TASK BRIEF
In the README fix commit, what link name replaces "Python API" in the Documentation list?

TEXT
◆ ◆ ◆

[Docs]: Readme Fix (#617)

abukhoy · web-flow · commit c788f171ac8e · 2025-11-14T08:43:13.000+05:30
Signed-off-by: Abukhoyer Shaik &lt;abukhoye@qti.qualcomm.com&gt;
diff --git a/README.md b/README.md
@@ -108,8 +108,8 @@ For more details about using ``QEfficient`` via Cloud AI 100 Apps SDK, visit [Li
 
 ## Documentation
 
-* [Quick Start Guide](https://quic.github.io/efficient-transformers/source/quick_start.html#)
-* [Python API](https://quic.github.io/efficient-transformers/source/hl_api.html)
+* [Quick Start Guide](https://quic.github.io/efficient-transformers/source/quick_start.html)
+* [QEFF API](https://quic.github.io/efficient-transformers/source/qeff_autoclasses.html)
 * [Validated Models](https://quic.github.io/efficient-transformers/source/validate.html)
 * [Models coming soon](https://quic.github.io/efficient-transformers/source/validate.html#models-coming-soon)
 
diff --git a/docs/source/supported_features.rst b/docs/source/supported_features.rst
@@ -30,6 +30,8 @@ Supported Features
      - Enables execution with FP8 precision, significantly improving performance and reducing memory usage for computational tasks.
    * - Prefill caching
      - Enhances inference speed by caching key-value pairs for shared prefixes, reducing redundant computations and improving efficiency.

◆ ◆ ◆

PROVIDED INFORMATION

Relaxed surfaces of SiV2BeFe4 (P4/mmm)

Miller indices refer to the conventional cell with roughly a = 3.9 Å, c = 5.5 Å. A slab's termination, or an adsorbate's site, needn't be the most stable one. Unless it was free, the lattice is the bulk crystal's, which may come from another functional.

A (100) slab (3 Be, 12 Fe, 3 Si and 6 V atoms), relaxed in PBEsol with the first 8 atoms held:
24
Lattice="3.8818 0 0 0 5.4742 0 0 0 24.2646" pbc="T T F"
Si 0 0 11.162
Fe 1.941 1.384 11.162
V 0 2.737 11.162
Fe 1.941 4.091 11.162
V 1.941 0 13.103
Fe 0 1.384 13.103
Be 1.941 2.737 13.103
Fe 0 4.091 13.103
Si 0 0 7.179
V 0 2.737 7.288
Fe 1.941 1.325 7.364
Fe 1.941 4.149 7.364
V 1.941 0 9.203
Fe 0 1.402 9.209
Be 1.941 2.737 9.213
Fe 0 4.072 9.209
Si 0 0 15.065
Fe 1.941 1.364 15.055
V 0 2.737 15.05
Fe 1.941 4.11 15.055
Fe 0 1.459 16.904
Be 1.941 2.737 16.942
Fe 0 4.015 16.904
V 1.941 0 16.992

A (112) slab (6 Be, 24 Fe, 6 Si and 12 V atoms), relaxed in PBEsol:
48
Lattice="5.4898 0 0 0 7.7527 0 0 0 24.2721" pbc="T T F"
Si 0 3.865 7.164
V 2.745 3.917 7.302
Be 0 7.741 7.349
V 2.745 7.699 7.282
Fe 1.306 1.905 7.373
Fe 4.183 1.905 7.373
Fe 1.305 5.825 7.379
Fe 4.185 5.825 7.379
V 0 1.934 9.214
Si 2.745 1.917 9.21
Fe 1.39 3.878 9.223
Fe 4.1 3.878 9.223
V 0 5.782 9.225
Be 2.745 5.802 9.222
Fe 1.392 7.718 9.212
Fe 4.098 7.718 9.212
Fe 1.376 1.927 11.182
Fe 4.114 1.927 11.182
Be 0 3.852 11.172
V 2.745 3.852 11.16
Fe 1.373 5.78 11.166
Fe 4.117 5.78 11.166
Si 0 7.732 11.166
V 2.745 7.733 11.164
V 0 1.913 13.112
Be 2.745 1.913 13.1
Fe 1.369 3.838 13.091
Fe 4.121 3.838 13.091
V 0 5.785 13.109
Si 2.745 5.785 13.107
Fe 1.372 7.737 13.106
Fe 4.118 7.737 13.106
Fe 1.355 1.887 15.049
Fe 4.135 1.887 15.049
Be 0 7.716 15.05
V 2.745 7.736 15.047
Si 0 3.848 15.062
V 2.745 3.831 15.058
Fe 1.353 5.8 15.06
Fe 4.137 5.8 15.06
Fe 1.438 3.86 16.899
Fe 4.051 3.86 16.899
Be 2.745 5.776 16.923
Fe 1.44 7.692 16.893
Fe 4.05 7.692 16.893
V 0 1.848 16.97
V 0 5.819 16.99
Si 2.745 1.9 17.108

A (111) slab (10 Be, 40 Fe, 10 Si and 20 V atoms), relaxed in PBEsol:
80
Lattice="5.4898 0 0 0 12.2477 0 0 0 26.8285" pbc="T T F"
V 2.745 1.052 7.373
Be 0 1.145 7.497
Fe 1.347 11.699 7.99
Fe 4.142 11.699 7.99
Fe 1.413 5.559 8.089
Fe 4.077 5.559 8.089
Si 2.745 3.683 8.44
V 0 3.83 8.44
Si 0 9.774 8.373
V 2.745 9.762 8.511
Fe 1.391 1.869 9.078
Fe 4.099 1.869 9.078
Fe 1.283 7.91 9.114
Fe 4.207 7.91 9.114
Be 2.745 0.019 9.746
Be 0 6.083 9.823
V 2.745 6.126 9.761
V 0 12.224 9.754
Fe 1.39 10.394 10.331
Fe 4.1 10.394 10.331
Fe 1.356 4.272 10.356
Fe 4.133 4.272 10.356
Si 2.745 8.53 10.915
V 0 8.565 10.917
Si 0 2.426 10.952
V 2.745 2.455 10.952
Fe 1.374 0.585 11.57
Fe 4.116 0.585 11.57
Fe 1.369 6.7 11.597
Fe 4.121 6.7 11.597
V 0 4.874 12.206
Be 2.745 4.878 12.208
Be 0 11 12.185
V 2.745 10.993 12.175
Fe 1.373 3.051 12.813
Fe 4.117 3.051 12.813
Fe 1.376 9.177 12.792
Fe 4.114 9.177 12.792
V 0 1.203 13.414
Si 2.745 1.203 13.414
Si 0 7.326 13.414
V 2.745 7.326 13.414
Fe 1.376 5.476 14.036
Fe 4.114 5.476 14.036
Fe 1.373 11.601 14.015
Fe 4.117 11.601 14.015
Be 0 3.653 14.644
V 0 9.779 14.622
Be 2.745 9.775 14.62
V 2.745 3.66 14.653
Fe 1.369 7.953 15.231
Fe 4.121 7.953 15.231
Fe 1.374 1.82 15.258
Fe 4.116 1.82 15.258
V 0 6.087 15.911
Si 2.745 6.123 15.914
Si 0 12.226 15.877
V 2.745 12.198 15.877
Fe 1.39 4.259 16.498
Fe 4.1 4.259 16.498
Fe 1.356 10.381 16.472
Fe 4.133 10.381 16.472
Be 0 8.57 17.005
V 0 2.428 17.074
Be 2.745 2.386 17.082
V 2.745 8.526 17.067
Fe 1.283 6.743 17.715
Fe 4.207 6.743 17.715
Fe 1.391 0.536 17.75
Fe 4.099 0.536 17.75
V 2.745 4.891 18.317
V 0 10.823 18.388
Si 2.745 10.97 18.389
Si 0 4.878 18.455
Fe 1.413 9.094 18.739
Fe 4.077 9.094 18.739
Fe 1.347 2.953 18.838
Fe 4.142 2.953 18.838
Be 0 1.26 19.332
V 2.745 1.353 19.456

A (001) slab (3 Be, 12 Fe, 3 Si and 6 V atoms), relaxed in PBEsol with the first 8 atoms held:
24
Lattice="3.8818 0 0 0 3.8818 0 0 0 29.599" pbc="T T F"
Si 0 0 12.754
V 1.941 1.941 12.754
Fe 1.941 0 14.138
Fe 0 1.941 14.138
V 0 0 15.491
Be 1.941 1.941 15.491
Fe 1.941 0 16.845
Fe 0 1.941 16.845
Si 0 0 7.26
V 1.941 1.941 7.271
Fe 1.941 0 8.626
Fe 0 1.941 8.626
V 0 0 10.018
Be 1.941 1.941 10.024
Fe 1.941 0 11.353
Fe 0 1.941 11.353
Si 0 0 18.239
V 1.941 1.941 18.251
Fe 1.941 0 19.598
Fe 0 1.941 19.598
Be 1.941 1.941 20.918
V 0 0 21.048
Fe 1.941 0 22.181
Fe 0 1.941 22.181

A (101) slab (4 Be, 16 Fe, 4 Si and 8 V atoms), relaxed in PBEsol with the first 12 atoms held:
32
Lattice="3.8818 0 0 0 6.7109 0 0 0 26.4431" pbc="T T F"
Fe 1.941 1.091 11.229
Fe 0 4.471 11.247
Si 0 2.22 12.03
Be 1.941 5.575 12.03
Fe 1.941 3.349 12.83
Fe 0 6.68 12.813
V 1.941 1.097 13.613
V 0 4.453 13.613
Fe 0 2.226 14.413
Fe 1.941 5.557 14.396
Be 1.941 3.33 15.196
Si 0 6.685 15.196
V 0 2.17 7.392
V 1.941 5.662 7.424
Fe 1.941 3.321 8.148
Fe 0 0.015 8.159
Si 0 4.458 8.701
Be 1.941 1.118 8.833
Fe 0 2.206 9.604
Fe 1.941 5.602 9.639
V 1.941 3.355 10.459
V 0 6.683 10.473
Fe 1.941 1.104 15.944
Fe 0 4.439 15.967
V 0 2.226 16.812
V 1.941 5.553 16.844
Fe 0 0.008 17.581
Fe 1.941 3.29 17.608
Be 1.941 1.087 18.189
Si 0 4.439 18.37
Fe 0 2.113 18.921
Fe 1.941 5.633 18.952

A (113) slab (14 Be, 56 Fe, 14 Si and 28 V atoms), relaxed in PBEsol:
112
Lattice="5.4898 0 0 0 19.7764 0 0 0 25.1972" pbc="T T F"
Si 2.745 17.538 7.303
V 0 17.661 7.359
Fe 1.39 19.373 7.752
Fe 4.1 19.373 7.752
Fe 1.372 9.474 7.932
Fe 4.117 9.474 7.932
V 0 1.515 8.023
Be 2.745 1.513 8.077
Be 0 11.32 8.142
V 2.745 11.27 8.057
Fe 1.419 3.391 8.493
Fe 4.071 3.391 8.493
Fe 1.31 13.208 8.499
Fe 4.18 13.208 8.499
Si 2.745 5.33 8.684
Si 0 15.147 8.72
V 2.745 15.127 8.681
V 0 5.421 8.824
Fe 1.47 7.259 9.171
Fe 4.02 7.259 9.171
Fe 1.351 17.068 9.164
Fe 4.139 17.068 9.164
V 0 9.054 9.59
Be 0 18.988 9.569
V 2.745 18.985 9.556
Be 2.745 9.137 9.692
Fe 1.358 1.119 9.899
Fe 4.131 1.119 9.899
Fe 1.387 10.981 9.972
Fe 4.103 10.981 9.972
Si 0 3.043 10.3
V 2.745 3.053 10.297
V 0 12.905 10.326
Si 2.745 12.911 10.312
Fe 1.356 4.97 10.69
Fe 4.134 4.97 10.69
Fe 1.395 14.838 10.674
Fe 4.094 14.838 10.674
V 2.745 6.822 11.053
Be 0 6.85 11.056
V 0 16.69 11.054
Be 2.745 16.718 11.067
Fe 1.373 18.605 11.428
Fe 4.116 18.605 11.428
Fe 1.372 8.717 11.503
Fe 4.118 8.717 11.503
V 0 0.757 11.81
Si 2.745 0.758 11.814
Si 0 10.632 11.877
V 2.745 10.639 11.869
Fe 1.369 2.661 12.225
Fe 4.121 2.661 12.225
Fe 1.377 12.546 12.249
Fe 4.112 12.546 12.249
V 0 4.546 12.599
Be 2.745 4.546 12.599
Be 0 14.434 12.599
V 2.745 14.434 12.599
Fe 1.377 16.322 12.948
Fe 4.112 16.322 12.948
Fe 1.369 6.431 12.972
Fe 4.121 6.431 12.972
Si 0 18.236 13.32
V 2.745 18.229 13.328
V 0 8.335 13.388
Si 2.745 8.333 13.383
Fe 1.372 0.374 13.694
Fe 4.118 0.374 13.694
Fe 1.373 10.263 13.769
Fe 4.116 10.263 13.769
Be 0 2.242 14.141
V 2.745 2.27 14.144
V 0 12.178 14.143
Be 2.745 12.151 14.13
Fe 1.356 4.122 14.507
Fe 4.134 4.122 14.507
Fe 1.395 14.03 14.523
Fe 4.094 14.03 14.523
Si 0 6.048 14.897
V 2.745 6.038 14.9
V 0 15.963 14.872
Si 2.745 15.957 14.885
Fe 1.387 17.887 15.226
Fe 4.103 17.887 15.226
Fe 1.358 7.973 15.299
Fe 4.131 7.973 15.299
Be 2.745 19.731 15.505
V 0 0.037 15.607
Be 0 9.88 15.628
V 2.745 9.883 15.641
Fe 1.47 1.833 16.026
Fe 4.02 1.833 16.026
Fe 1.351 11.801 16.033
Fe 4.139 11.801 16.033
V 0 3.671 16.374
Si 2.745 3.762 16.513
Si 0 13.721 16.477
V 2.745 13.741 16.516
Fe 1.419 5.701 16.704
Fe 4.071 5.701 16.704
Fe 1.31 15.66 16.698
Fe 4.18 15.66 16.698
Be 2.745 7.579 17.12
Be 0 17.549 17.055
V 2.745 17.598 17.14
V 0 7.577 17.175
Fe 1.372 19.394 17.265
Fe 4.117 19.394 17.265
Fe 1.39 9.496 17.445
Fe 4.1 9.496 17.445
V 0 11.207 17.838
Si 2.745 11.33 17.895

A (110) slab (4 Be, 16 Fe, 4 Si and 8 V atoms), relaxed in PBEsol with the first 16 atoms held:
32
Lattice="5.4742 0 0 0 5.4898 0 0 0 24.1671" pbc="T T F"
Si 0 0 10.025
V 2.737 0 10.025
V 0 2.745 10.025
Be 2.737 2.745 10.025
Fe 1.384 1.372 11.397
Fe 4.091 1.372 11.397
Fe 1.384 4.117 11.397
Fe 4.091 4.117 11.397
V 0 0 12.77
Be 2.737 0 12.77
Si 0 2.745 12.77
V 2.737 2.745 12.77
Fe 1.384 1.372 14.142
Fe 4.091 1.372 14.142
Fe 1.384 4.117 14.142
Fe 4.091 4.117 14.142
Si 0 2.745 7.214
V 0 0 7.288
V 2.737 2.745 7.261
Be 2.737 0 7.42
Fe 1.386 1.378 8.595
Fe 4.088 1.378 8.595
Fe 1.386 4.111 8.595
Fe 4.088 4.111 8.595
Be 2.737 2.745 15.412
Si 0 0 15.609
V 2.737 0 15.578
V 0 2.745 15.586
Fe 1.442 1.445 16.759
Fe 4.032 1.445 16.759
Fe 1.442 4.044 16.759
Fe 4.032 4.044 16.759

A (211) slab (7 Be, 28 Fe, 7 Si and 14 V atoms), relaxed in PBEsol with the first 22 atoms held:
56
Lattice="6.7109 0 0 -2.22 7.428 0 0 0 26.1345" pbc="T T F"
V 5.588 1.693 10.999
V 4.478 5.407 10.999
Fe 3.337 1.026 11.408
Fe 2.251 4.725 11.417
Be 1.11 0.343 11.826
Si 0 4.057 11.826
Fe 4.46 3.39 12.235
Fe 3.374 7.089 12.244
V 2.233 2.707 12.654
V 1.123 6.421 12.654
Fe 0.006 2.025 13.072
Fe -1.129 5.754 13.063
Si 4.465 1.358 13.481
Be 3.355 5.072 13.481
Fe 2.214 0.69 13.89
Fe 1.129 4.389 13.899
V 6.698 0.008 14.308
V 5.588 3.722 14.308
Fe 3.337 3.054 14.717
Fe 2.251 6.753 14.727
Be 1.11 2.372 15.136
Si 0 6.086 15.136
Fe 1.395 0.387 7.512
V 4.415 3.439 7.767
V 3.564 7.085 7.779
Fe 2.35 2.633 8.16
Fe 1.09 6.496 8.183
Si 0.044 2.095 8.429
Be -1.078 5.731 8.561
Fe 4.552 1.383 8.875
Fe 3.419 5.062 8.871
V 1.115 4.407 9.171
V 2.273 0.718 9.424
Fe 5.574 3.72 9.711
Fe -2.217 7.418 9.736
Be 3.355 3.055 10.183
Si 2.238 6.738 10.169
Fe 1.104 2.383 10.601
Fe -0.011 6.063 10.595
Fe 4.487 5.414 15.547
Fe 5.601 1.717 15.565
V 3.322 1.038 15.992
V 2.247 4.713 15.977
Fe 1.041 0.35 16.352
Fe -0.03 4.031 16.397
Be 3.312 7.115 16.644
Si 4.435 3.381 16.937
Fe 2.182 2.698 17.242
Fe 1.097 6.405 17.247
V -1.1 5.743 17.626
V -0.057 2 17.654
Fe 4.36 1.206 17.892
Fe 3.245 5.233 17.873
Be 1.164 4.396 18.183
Si 2.102 0.659 18.446
Fe 4.344 7.355 18.531

A (210) slab (6 Be, 24 Fe, 6 Si and 12 V atoms), relaxed in PBEsol with the first 16 atoms held:
48
Lattice="5.4742 0 0 0 8.6801 0 0 0 24.1081" pbc="T T F"
Fe 1.384 2.604 10.752
Fe 4.091 2.604 10.752
Si 0 6.944 10.752
V 2.737 6.944 10.752
V 0 0.868 11.62
Be 2.737 0.868 11.62
Fe 1.384 5.208 11.62
Fe 4.091 5.208 11.62
Si 0 3.472 12.488
V 2.737 3.472 12.488
Fe 1.384 7.812 12.488
Fe 4.091 7.812 12.488
Fe 1.384 1.736 13.356
Fe 4.091 1.736 13.356
V 0 6.076 13.356
Be 2.737 6.076 13.356
Si 0 5.235 7.306
V 2.737 5.191 7.379
Fe 1.467 0.858 7.465
Fe 4.007 0.858 7.465
V 0 7.878 7.997
Fe 1.374 3.544 8.131
Fe 4.101 3.544 8.131
Be 2.737 7.807 8.227
Si 0 1.758 9.002
V 2.737 1.764 9.022
Fe 1.398 6.094 9.002
Fe 4.076 6.094 9.002
V 0 4.33 9.856
Be 2.737 4.343 9.868
Fe 1.361 8.653 9.872
Fe 4.113 8.653 9.872
Si 0 0.004 14.235
Fe 1.396 4.366 14.234
Fe 4.079 4.366 14.234
V 2.737 8.672 14.234
Be 2.737 2.617 15.014
V 0 2.588 15.102
Fe 1.36 6.915 15.144
Fe 4.114 6.915 15.144
Fe 1.439 0.846 15.977
Fe 4.035 0.846 15.977
V 2.737 5.071 16.058
Si 0 5.191 16.051
Fe 1.351 3.374 16.641
Fe 4.124 3.374 16.641
Be 2.737 7.834 16.623
V 0 7.976 16.731

A (201) slab (6 Be, 24 Fe, 6 Si and 12 V atoms), relaxed in PBEsol with the first 18 atoms held:
48
Lattice="3.8818 0 0 0 11.6162 0 0 0 25.536" pbc="T T F"
Fe 1.941 5.166 10.939
Fe 0 10.974 10.939
Be 1.941 0.634 11.391
V 0 6.442 11.391
Fe 0 1.91 11.843
Fe 1.941 7.718 11.843
V 1.941 3.214 12.306
Si 0 9.022 12.306
Fe 0 4.518 12.768
Fe 1.941 10.326 12.768
Be 1.941 5.793 13.22
V 0 11.602 13.22
Fe 1.941 1.261 13.673
Fe 0 7.069 13.673
Si 0 2.565 14.135
V 1.941 8.373 14.135
Fe 1.941 3.869 14.597
Fe 0 9.677 14.597
Fe 0 0.851 7.492
Be 1.941 2.009 7.898
V 0 7.7 7.884
Fe 0 3.192 8.243
Fe 1.941 9.007 8.322
Si 0 10.325 8.562
V 1.941 4.582 8.653
Fe 0 5.833 9.115
Fe 1.941 11.608 9.054
V 0 1.268 9.542
Be 1.941 7.068 9.531
Fe 1.941 2.615 10.042
Fe 0 8.335 9.985
Si 0 3.869 10.474
V 1.941 9.713 10.46
V 0 5.123 15.05
Be 1.941 10.948 15.043
Fe 0 0.567 15.492
Fe 1.941 6.421 15.519
V 1.941 1.922 16.003
Si 0 7.762 16.073
Fe 0 3.278 16.439
Fe 1.941 8.988 16.389
Be 1.941 4.468 16.807
V 0 10.311 16.891
Fe 0 5.718 17.244
Fe 1.941 11.579 17.265
V 1.941 7.006 17.643
Si 0 1.196 17.804
Fe 1.941 2.475 18.03

A (110) slab (8 Be, 32 Fe, 8 Si and 16 V atoms), relaxed in PBEsol:
64
Lattice="5.4898 0 0 0 10.9484 0 0 0 25.5395" pbc="T T F"
Fe 1.422 6.923 7.481
Fe 4.067 6.923 7.481
Fe 1.422 9.499 7.481
Fe 4.067 9.499 7.481
V 2.745 5.504 8.513
V 2.745 10.918 8.513
Si 0 0.008 8.565
Si 0 5.466 8.565
V 0 2.737 8.706
V 0 8.211 8.688
Be 2.745 8.211 8.798
Be 2.745 2.737 8.861
Fe 1.347 1.401 9.969
Fe 4.142 1.401 9.969
Fe 1.347 4.074 9.969
Fe 4.142 4.074 9.969
Fe 1.391 6.811 10.05
Fe 4.099 6.811 10.05
Fe 1.391 9.611 10.05
Fe 4.099 9.611 10.05
Si 2.745 0.023 11.401
Be 0 2.737 11.393
V 2.745 2.737 11.396
V 0 5.481 11.386
Si 2.745 5.451 11.401
Be 0 8.211 11.406
V 2.745 8.211 11.396
V 0 10.942 11.386
Fe 1.372 1.385 12.763
Fe 4.117 1.385 12.763
Fe 1.372 4.09 12.763
Fe 4.117 4.09 12.763
Fe 1.373 6.859 12.777
Fe 4.117 6.859 12.777
Fe 1.373 9.564 12.777
Fe 4.117 9.564 12.777
V 0 2.737 14.143
Be 2.745 2.737 14.134
Si 0 5.497 14.138
V 0 8.211 14.144
Be 2.745 8.211 14.147
Si 0 10.926 14.138
V 2.745 0.007 14.154
V 2.745 5.467 14.154
Fe 1.354 1.337 15.49
Fe 4.135 1.337 15.49
Fe 1.354 4.137 15.49
Fe 4.135 4.137 15.49
Fe 1.398 6.875 15.57
Fe 4.092 6.875 15.57
Fe 1.398 9.548 15.57
Fe 4.092 9.548 15.57
Be 0 2.737 16.741
Be 0 8.211 16.678
V 2.745 8.211 16.833
V 2.745 2.737 16.852
V 0 0.03 17.027
V 0 5.444 17.027
Si 2.745 5.482 16.974
Si 2.745 10.941 16.974
Fe 1.322 1.449 18.059
Fe 4.167 1.449 18.059
Fe 1.322 4.025 18.059
Fe 4.167 4.025 18.059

◆ ◆ ◆

TASK OUTPUT
QEFF API